I have considered giving up a fair few times over the past 9 months.

I really struggled to settle into this new role, this new career, this new way of life.

They warned me when I started that I would hate my life every single day for about 6 months but that one day after that, I would feel everything just click. I didn’t believe them – 6 months seemed extreme, but they were right.

I still hate some days but now at least, I quite love some too.

There is still a long road ahead, but I’ve made it this far and I’m so damn proud of that.

There were so. many. days I’d lay sobbing on the floor and even though I very dramatically asked B on a regular basis why I couldn’t just give up, I already knew the answer.

I knew my why.

My why was me.

I needed to prove to myself that I could do this.

My why was my boys, all 3 of them, and the beautiful little girl that I inherited when I married B.

So that I could give them a life that they deserve, but also, so that they could see that it’s never too late in life to decide that you want something and fight every single day to get it. (Even when that fight seems never ending and you feel like your whole life has become a muddy trench…..)

I’m glad they have seen me struggle.

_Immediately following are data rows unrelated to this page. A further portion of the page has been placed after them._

Calculated properties

Crystal  Symmetry  System  Method  Remark  Result
β-Si3N4(0001) with 6.0 NH2 and 6.0 NH per nm²  -  Cl atom (bonded to Ge; Cl-Ge 2.19 Å; one of 2 alike) of intact adsorbed GeCl4, coverage 0.67 per nm²  r2SCAN ΔSCF on r2SCAN+rVV10 geometries  not checked against measurements; a bond of the surface opens  core-level Cl 2p3/2 binding-energy shift (relative to Cl bonded to Ge in gaseous GeCl4) -3.95 eV; initial-state part of the Cl 2p3/2 shift (relative to Cl bonded to Ge in gaseous GeCl4) -2.75 eV; final-state (screening) part of the Cl 2p3/2 shift (relative to Cl bonded to Ge in gaseous GeCl4) -1.20 eV
1H-WSe₂ monolayer, free-standing, with one top-side Se point vacancy and one Cd atom  -  -  RPBE on r2SCAN+rVV10 geometries  the same calculation in r2SCAN+rVV10 missed its lab check  binding energy (at its deepest site, against the free atom, positive if bound) -0.86 eV; energy relative to the free atom (at the transition state for passing through) 6.04 eV; energy relative to an adatom on the pristine sheet (at its deepest site) 0.71 eV; energy relative to an adatom on the pristine sheet (at the transition state for passing through) 5.89 eV
amorphous InGaZnO4 (cooled at 3 K/ps)  -  O atom (bonded to 2 Ga and 1 Zn at 1.83 to 1.97 Å), defect-free, quenched sample 8  HSE06 on r2SCAN geometries  such values missed their lab check; a learned potential made the glass  quadrupole coupling C_Q of ¹⁷O 4.63 MHz
amorphous SiO₂ film surface with an areal OH density of 4.1/nm²  -  H2 adsorbed on a full inhibitor layer of methanesulfonic acid (bound by MeSO3H + OH* → CH3SO3* + H2O; 3.4 per nm²), 1.45 nm² cell  transition-state theory on HSE06-D3(BJ)//r2SCAN+rVV10  r2SCAN+rVV10 missed its lab check on layers' densities and losses; one patch of a glass that a learned potential made; the slab has a lower form  Arrhenius activation energy of molecular desorption (250 °C) 0.03 eV; log10 of the rate constant of molecular desorption in s⁻¹ (150 °C) 12.4; log10 of the rate constant of molecular desorption in s⁻¹ (250 °C) 12.5; log10 of the rate constant of molecular desorption in s⁻¹ (350 °C) 12.5; log10 of the rate constant of molecular desorption in s⁻¹ (450 °C) 12.5
a-Ga-Zn-O (cation ratio Ga:Zn = 1:5)  -  Zn atom (bonded to 3 O and 1 H; to 4 O without the defect; 1.77 Å from the defect) at an O vacancy holding two H (charge 0; as two H on metals; the missing O was bonded to 2 Ga and 1 Zn; nearest metals Ga at 1.7 Å, Zn at 1.9 Å, Ga at 2.9 Å, Zn at 3.4 Å and Zn at 3.6 Å)  LAK on r2SCAN geometries  such values missed their lab check; a learned potential made the glass; includes a lasting rearrangement of the glass  quadrupole coupling C_Q of ⁶⁷Zn 24.7 MHz
amorphous Ga₂O₃  -  Ga atom (bonded to 5 O; 3.90 Å from the defect) at an O vacancy (charge 0; the missing O was bonded to 3 Ga; nearest metals Ga at 1.1 Å, Ga at 1.7 Å, Ga at 2.6 Å, Ga at 3.1 Å and Ga at 3.5 Å)  LAK on r2SCAN geometries  such values missed their lab check; a learned potential made the glass  quadrupole coupling C_Q of ⁷¹Ga 11.0 MHz
hydroxylated monoclinic HfO₂(1̄11) bearing 2.3 μ1-OH, 2.3 bridging OH and 2.3 H₂O per nm²  -  etch step *Hf + *OH + HF(g) + HF(g) → *Hf-F + HF(g) + H2O(g) (HF turning OH into H2O, with a second HF as the proton's relay), 1.31 nm² cell  rev-vdW-DF2//r2SCAN+rVV10  not checked against measurements; the product is barely a minimum  reaction energy (from the separated reactants to the adsorbed products, before desorption) -2.16 eV
post-reaction complex of the ligand exchange TiBr₄ + Al(CH₃)₃ → Ti(CH₃)Br₃ + Al(CH₃)₂Br in the gas phase  -  singlet  PBE0-D3(BJ)//ωB97X-D3(BJ)  not checked against measurements  enthalpy at 298 K relative to the separated reactants -71.7 kJ/mol
(CH₃)₃CNH₂* dissociation into CH₃C(CH₃)CH₃* and NH₂* on the N/Ti-terminated TiN(100) surface  -  -  harmonic transition-state theory on r2SCAN+rVV10//rev-vdW-DF2  the same calculation in rev-vdW-DF2 missed its lab check on barriers  log10 of the forward rate constant in s⁻¹ (200 °C) -1.3; log10 of the forward rate constant in s⁻¹ (300 °C) 1.5; log10 of the forward rate constant in s⁻¹ (400 °C) 3.5; log10 of the backward rate constant in s⁻¹ (300 °C, per site at unit coverages) 1.2; log10 of the reaction probability per collision from the gas (300 °C) -5.7
clean Cu(111)  -  reaction HfCp(NMe2)3 → Hf(C5H5)(NMe2)2* + NMe2* (HfCp(NMe2)3 = (cyclopentadienyl)tris(dimethylamido)hafnium) at a full inhibitor layer of ethanol (bound by EtOH → C2H5O* + ½ H2; 4.7 per nm²), 1.48 nm² cell  r2SCAN+rVV10  not checked against measurements; a surface atom is drawn up, over an unknown barrier; includes a rearrangement of the surface; the inhibitors move aside, over an unknown barrier  reaction energy (from the separated reactants to the adsorbed products) 0.41 eV
an isolated pair of neutral O and Cd atoms  -  lowest electronic state found, relative to the separate atoms  scalar-relativistic Hartree-Fock  not checked against measurements  interaction energy (1.1 Å apart) 36.94 eV; interaction energy (1.2 Å apart) 23.52 eV; interaction energy (1.3 Å apart) 14.94 eV; interaction energy (1.4 Å apart) 9.300 eV; interaction energy (1.5 Å apart) 5.671 eV; interaction energy (1.6 Å apart) 3.405 eV
NH₂/NH₃-terminated AlN(0001), with NH₂ on 3/4 and NH₃ on 1/4 of the topmost Al atoms  -  reaction N-H* + HfCp(NMe2)3 → N-Hf(NMe2)3* + CpH (HfCp(NMe2)3 = (cyclopentadienyl)tris(dimethylamido)hafnium), 1.00 nm² cell, gas at 10 Pa  transition-state theory on ωB97M-V//r2SCAN+rVV10  r2SCAN+rVV10 missed its lab check on sticking probabilities; a lower path may exist; other bonds change too; the polar slab has an unscreened field; with estimated vibrations  log10 of the net rate per site in s⁻¹, ignoring competing reactions (150 °C) -37.4; log10 of the net rate per site in s⁻¹, ignoring competing reactions (250 °C) -31.1; log10 of the net rate per site in s⁻¹, ignoring competing reactions (350 °C) -26.8; log10 of the net rate per site in s⁻¹, ignoring competing reactions (450 °C) -23.6
Ti(CH₃CH(CH₃)O)4* dissociation to Ti(CH₃CH(CH₃)O)3* + CH₃CH(CH₃)O* on the Al termination of Al₃Ti(110)  -  -  harmonic transition-state theory on RPBE//rev-vdW-DF2  -  log10 of the forward rate constant in s⁻¹ (200 °C) 7.4; log10 of the forward rate constant in s⁻¹ (300 °C) 8.5; log10 of the forward rate constant in s⁻¹ (400 °C) 9.3; log10 of the backward rate constant in s⁻¹ (300 °C, per site at unit coverages) 1.0; log10 of the reaction probability per collision from the gas (300 °C) -12.6
clean Ru(0001)  -  reaction HfCp(NMe2)3 → C11H22HfN3* + H* (by C-H scission; HfCp(NMe2)3 = (cyclopentadienyl)tris(dimethylamido)hafnium) at a full inhibitor layer of ethanethiol (bound by EtSH → C2H5S* + ½ H2; 6.3 per nm²), 1.57 nm² cell, gas at 10 Pa  transition-state theory on rev-vdW-DF2//r2SCAN+rVV10  not checked against measurements; an unconfirmed saddle; with estimated vibrations  Arrhenius activation energy of the reaction from the adsorbed state (250 °C) 2.67 eV; log10 of the rate constant of the reaction from the adsorbed state in s⁻¹ (250 °C) -17.4; log10 of the reaction probability per collision (250 °C) -32.4
HCHO* → CH₂* + O* on the Ni/Si-terminated NiSi(010) surface (lattice parameters b < a < c)  -  -  harmonic transition-state theory on RPBE//rev-vdW-DF2  -  log10 of the forward rate constant in s⁻¹ (200 °C) -1.6; log10 of the forward rate constant in s⁻¹ (300 °C) 1.0; log10 of the forward rate constant in s⁻¹ (400 °C) 2.8; log10 of the backward rate constant in s⁻¹ (300 °C, per site at unit coverages) -7.7; log10 of the reaction probability per collision from the gas (300 °C) -2.1
4H-SiC (P63mc) with a substitutional P concentration of 1.0×10²¹/cm³ (2.08% of C lattice sites)  -  periodic array of neutral dopants, site beside 4 Si (hexagonal), at the undoped r2SCAN lattice, site symmetry 3m, no spin-orbit coupling  LAK on r2SCAN geometries  not checked against measurements; another form is close in energy, and other methods may prefer it  Fermi level above the conduction band edge (undoped host with as many electrons in jellium) 0.326 eV
ordered In₀.₁₂₅Al₀.₈₇₅N  Cm  Ni incorporated on the In sublattice, an ordered alloy  r2SCAN  -  local moment on the Ni atom (charge 0, in its PAW sphere) 1.78 μB; local moment on the Ni atom (charge -1, in its PAW sphere) 1.55 μB
H loss from cyclo[C(CHCH)CHCHCHCHCH]* to the surface, giving cyclo[C(CHC)CHCHCHCHCH]* + H*, on Mo(111)  -  -  r2SCAN+rVV10//rev-vdW-DF2  not checked against measurements  reaction energy (each species adsorbed separately) -0.56 eV
supported Au_3 cluster on bare θ-TaN(0001), Ta-terminated  -  lowest form found, unreacted with the surface  r2SCAN+rVV10  this method missed its lab check; the program warned about an electronic state; the slab's magnetism may be an artefact  binding energy per atom against isolated adatoms (positive if bound) -0.04 eV; energy to detach one atom as an isolated adatom -0.02 eV; energy per atom relative to the bulk metal -0.87 eV; binding energy per atom against free atoms (positive if bound) 4.69 eV
In₂O₃ in the Ia-3 structure with 3.12% substitution of In by Si (9.5×10²⁰ cm⁻³)  -  periodic array of neutral dopants, site beside 6 O, at the undoped r2SCAN lattice, site symmetry -3, no spin-orbit coupling  TASK on r2SCAN geometries  not checked against measurements; another form is close in energy, and other methods may prefer it  shift of the valence band edge on doping (aligned at the host's cores) 0.013 eV; spectral weight kept by the valence band edge 88 %; share of the valence band edge on Si 0.0 %; shift of the conduction band edge on doping (aligned at the host's cores) -0.114 eV; spectral weight kept by the conduction band edge 98 %; share of the conduction band edge on Si 1.0 %
zb-GaN supercell whose cation sublattice is 4.17% magnesium and whose anion sublattice is 4.17% oxygen  -  stress-free, one quasi-random Ga46Mg2N46O2 cell  r2SCAN+rVV10  -  mean Bader charge of Ga 1.66 e; mean Bader charge of Mg 1.70 e; mean Bader charge of N -1.67 e; mean Bader charge of O -1.41 e
ionization of [Si(C₂O₄)₂(H₂O)₂] in water to its conjugate base [Si(C₂O₄)₂(OH)(H₂O)]⁻ and H⁺  -  ligand, in any protonation state: oxalate  ωB97M-V/SMD//B3LYP-D4 with 12 explicit outer waters  this method missed its lab check; the method's mean absolute error on like measurements is 1.6 log units  pKa at 25 °C 1.9; standard Gibbs energy of reaction at 25 °C 11.1 kJ/mol
atomic H on Si-precovered Rh(211) (20.6 Si/nm²)  -  1.07 nm² cell  r2SCAN+rVV10//rev-vdW-DF2  the same calculation in rev-vdW-DF2 missed its lab check on clean surfaces; the surface itself rearranges; the layer rearranges into a lower form than its reference; the slab's lower magnetic state isn't used  formation energy (against H2(g)) -0.40 eV; change in adsorption energy from the clean surface (positive if weaker) 0.27 eV
gaseous In(SiH3)Cl2  -  -  PBE0-D3(BJ)  -  dipole moment 3.86 D; HOMO energy -8.31 eV; calculated HOMO-LUMO gap 6.12 eV; zero-point energy 69.5 kJ/mol; standard entropy at 298 K 369 J/(mol K); harmonic wavenumber of the strongest infrared band 830 cm-1
V_O + 2 H near the amorphous SiO₂/amorphous InGaZnO₄ interface, model 2  -  5.7 Å into the amorphous SiO2 from interface 1  HSE06  one site in one model; not checked against measurements  binding energy (positive if bound) relative to 2 free H atoms (charge 0 before and after) 5.27 eV; binding energy (positive if bound) relative to 2 free H atoms (Fermi level at the CBM of amorphous InGaZnO4) 5.27 eV
O vacancy with added H near the interface of orthorhombic Hf0.5Zr0.5O2(100) on amorphous SiO2  -  0.3 Å into the orthorhombic Hf0.5Zr0.5O2 from interface 1  HSE06  one site in one model; the passivant doesn't stay bonded at the defect; includes a wider rearrangement of the stack; its depth differs with its charge; not checked against measurements  binding energy (positive if bound) relative to interstitial H 2.8 Å into the amorphous SiO2 (Fermi level at the VBM of orthorhombic Hf0.5Zr0.5O2) 0.74 eV; binding energy (positive if bound) relative to interstitial H 2.8 Å into the amorphous SiO2 (Fermi level at mid-gap of orthorhombic Hf0.5Zr0.5O2) 0.74 eV
a-In–Ga–Zn–O with cation ratio In:Ga:Zn = 4:2:3  -  O atom (bonded to 2 In, 1 Ga and 1 Zn at 1.93 to 2.18 Å), defect-free, quenched sample 6  r2SCAN with semicore states  such values missed their lab check; a learned potential made the glass  quadrupole coupling C_Q of ¹⁷O 3.32 MHz
CO adsorbed on Al/Ni-terminated NiAl(110)  -  -  r2SCAN+rVV10//rev-vdW-DF2  the same calculation in rev-vdW-DF2 missed its lab check on binding energies  harmonic free energy of adsorption at 10 Pa (200 °C) -0.33 eV; harmonic free energy of adsorption at 10 Pa (300 °C) -0.10 eV; harmonic free energy of adsorption at 10 Pa (400 °C) 0.12 eV
the gas-phase dissociation HNsBu2 → CH3CHNHCH(CH3)CH2CH3 + C2H5  -  parent molecule: di-sec-butylamine  PBE0-D3(BJ)//ωB97X-D3(BJ)  not checked against measurements  bond dissociation energy at 0 K 3.14 eV
3C-SiC  F4̄3m  Ag incorporated on the C sublattice, charge +3, no free-carrier scattering, 1e20 defects/cm³  PBEsol (partly with r2SCAN force constants) + T-matrix and Boltzmann transport  the same calculation in r2SCAN missed its lab check on dopants that give free carriers; from a small supercell, whose images affect the defect strongly  lattice thermal conductivity at 300 K (with only the defect's mass change) 186 W/(m K)
α-Al₂O₃  R3̄c  interstitial H, net spin 0 μB at charge +1 and 1 μB at charge 0  DD-r2SCAN  one charge is never the lowest (negative U); such values missed their lab check  relaxation energy (charge +1, from the geometry of charge 0) 4.56 eV
Si-I  -  substitutional F, charge +1, F relaxed off the site  PBEsol  from a small supercell, whose images affect the defect strongly  distance from F to Si (the nearest Si among the neighbors of F and of its starting site) 1.68 Å; distance from F to Si (the 2nd to 4th nearest Si among the neighbors of F and of its starting site) 2.84 Å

I’m glad they’ve watched me cry and express feeling defeated, because they then saw me get right back up the next day, put a cute blouse on and get right back into it until slowly things began to get easier.

They’ve been able to watch that journey.

They’ve been able to see that no matter how far down the track you get, some days are hard. Some stages of life are hard. They’ve seen that it doesn’t matter how many times you fall down, as long as you get right back up and keep trying.

I needed the beautiful baby girl that I’ve inherited, to see that she can be a mum and have a career if that’s what she wants.

That it doesn’t matter what your circumstances are, you can have dreams, and you can achieve them.

My why was all those people throughout my life that told me I’d never be successful.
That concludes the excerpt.